_PROBLEM SET_
A. Decide whether each statement agrees with the text on computing devices and firmware. Answer yes or no and quote the deciding words exactly.
(i) The BMC must use the same processor that executes the high level operating system.
(ii) Lights-out functionality may let a systems administrator perform management operations when no operating system is installed.
(iii) Similar approaches can be used for systems at rest only if they are in a secure location.
B. Using the text on computing devices and firmware, give a short answer to each of these:
(i) Which inventories are named as an example of parts that may not be taken?
(ii) Which two interfaces are given as examples of what platform firmware may include?
(iii) On what kind of power can the BMC 214 run in one example?

In another example, the approaches described can also be used to allow an entity to ship a system from one site to another with the same protections. This can allow an entity to ship a system from a central site to remote locations and verify that no compromises occurred in the entity's own “supply chain.” Also, similar approaches can be used for systems “at rest” which have been deployed in a non-secure location or even a secure location. The system can be left in Secure Transit or Rest Mode at all times to prevent malicious modification to the system. In some of these examples, parts of the inventories may not be taken, for example, firmware revision inventories. This would allow updating the firmware as needed on such a system without taking it out of the secure mode while still protecting against hardware changes or configuration setting changes.
In some examples, the computing devices 100, 200 can also include Input/Output interfaces, which may be used to communicate with other devices, for example, via a network, provide audible information, provide visual information, etc. The input/output interfaces may also be used to implement other input/output, for example, storage functionality (e.g., access to one or multiple storage arrays).
Firmware engine 110 can be implemented using instructions executable by a processor and/or logic. In some examples, the firmware engine can be implemented as platform firmware. Platform firmware may include an interface such as a basic input/output system (BIOS) or unified extensible firmware interface (UEFI) to allow it to be interfaced with. The platform firmware can be located at an address space where the processing element 130 (e.g., CPU) for the computing device 100, 200 boots. In some examples, the platform firmware may be responsible for a power on self-test for the computing device 100, 200. In other examples, the platform firmware can be responsible for the boot process and what, if any, operating system to load onto the computing device 100, 200. Further, the platform firmware may be capable to initialize various components of the computing device 100, 200 such as peripherals, memory devices 132, memory controller settings, storage controller settings, bus speeds, video card information, etc.
In some examples, the BMC 214 can be used to implement services for the computing device 200. BMC 214 can be implemented using a separate processor from the processing element 130 that is used to execute a high level operating system. BMCs can provide so-called “lights-out” functionality for computing devices. The lights out functionality may allow a user, such as a systems administrator, to perform management operations on the computing device 200 even if an operating system is not installed or not functional on the computing device. Moreover, in one example, the BMC 214 can run on auxiliary power, thus the computing device 200 need not be powered on to an on state where control of the computing device 200 is handed over to an operating system after boot. As examples, the BMC 214 may provide so-called “out-of-band” services, such as remote console access, remote reboot and power management functionality, monitoring health of the system, access to system logs, and the like. As used herein, a BMC 214 has management capabilities for sub-systems of a computing device 200, and is separate from a processor or processing element 130 that executes a main operating system of a computing device (e.g., a server or set of servers).

_ENTRIES SUPPLIED_
Computed values

When CaY4Rh5 intermetallic in P4/mmm, #123 is calculated with r2SCAN, the lattice parameter along the a axis is 3.423 Å, the cell length c is 16.99 Å, the calculated density is 7.592 g/cm3, the nearest-neighbor distance averaged over all atoms is 2.925 Å and the minimum distance between any two atoms is 2.876 Å.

## K2Sn2S5 in C2/c
HSE06+D3 results
calculated least direct gap: 2.73 eV

## orthorhombic bismuth(III) sulfide
BLYP results
remark: it relaxed far from the starting structure
volume: 33 Å³ per atom
experiment: volume 25.35 Å³/atom (diffraction)

## covellite copper monosulfide
vdW-DF-cx results
net moment: 0.0 μB per atom

## tetraberyllium boride (Be₄B) in P4/nmm
AM05 results
elastic constant C33: 309 GPa
elastic constant C44: 176 GPa
elastic constant C66: 108 GPa

## cubic Laves phase ZrV₂
PBE+D3 results
volume: 16 Å³ per atom
experiment: volume 17.09 Å³/atom (diffraction)

## Pb7Bi4Se13 in C2/m
HSE06 results
energy of formation: -0.5 eV per atom

## La3Si2 in P4/mbm
HSE06 results
lattice constant a: 7.945 Å
lattice constant c: 4.464 Å
experiment: a = 7.87, c = 4.5 Å

## La₁₀OSe₁₄ in I4₁/acd
HSE06 results
calculated band gap: 2.3 eV

## Mn3Si in Fm-3m
RPBE results
energy of formation: -0.3 eV per atom
experiment: formation enthalpy -137 kJ/mol (298 K)

## Hg₃AsS₄Cl in P6₃mc
optB86b-vdW results
volume: 24 Å³ per atom

## orthorhombic bismuth tungstate in Pca2₁
PBEsol results
energy of formation: -1.8 eV per atom
experiment: formation enthalpy -1441 kJ/mol (oxide-melt solution calorimetry)

## Zr₂Co in I4/mcm
revPBE+D3 results
volume: 17 Å³ per atom
experiment: volume 18.62 Å³/atom (diffraction)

_ANSWERS BY ITEM NUMBER_
A.
(i) No: "BMC 214 can be implemented using a separate processor from the processing element 130 that is used to execute a high level operating system."
(ii) Yes: "The lights out functionality may allow a user, such as a systems administrator, to perform management operations on the computing device 200 even if an operating system is not installed or not functional on the computing device."
(iii) No: "which have been deployed in a non-secure location or even a secure location"

B.
(i) Firmware revision inventories.
(ii) A basic input/output system (BIOS) and unified extensible firmware interface (UEFI).
(iii) Auxiliary power.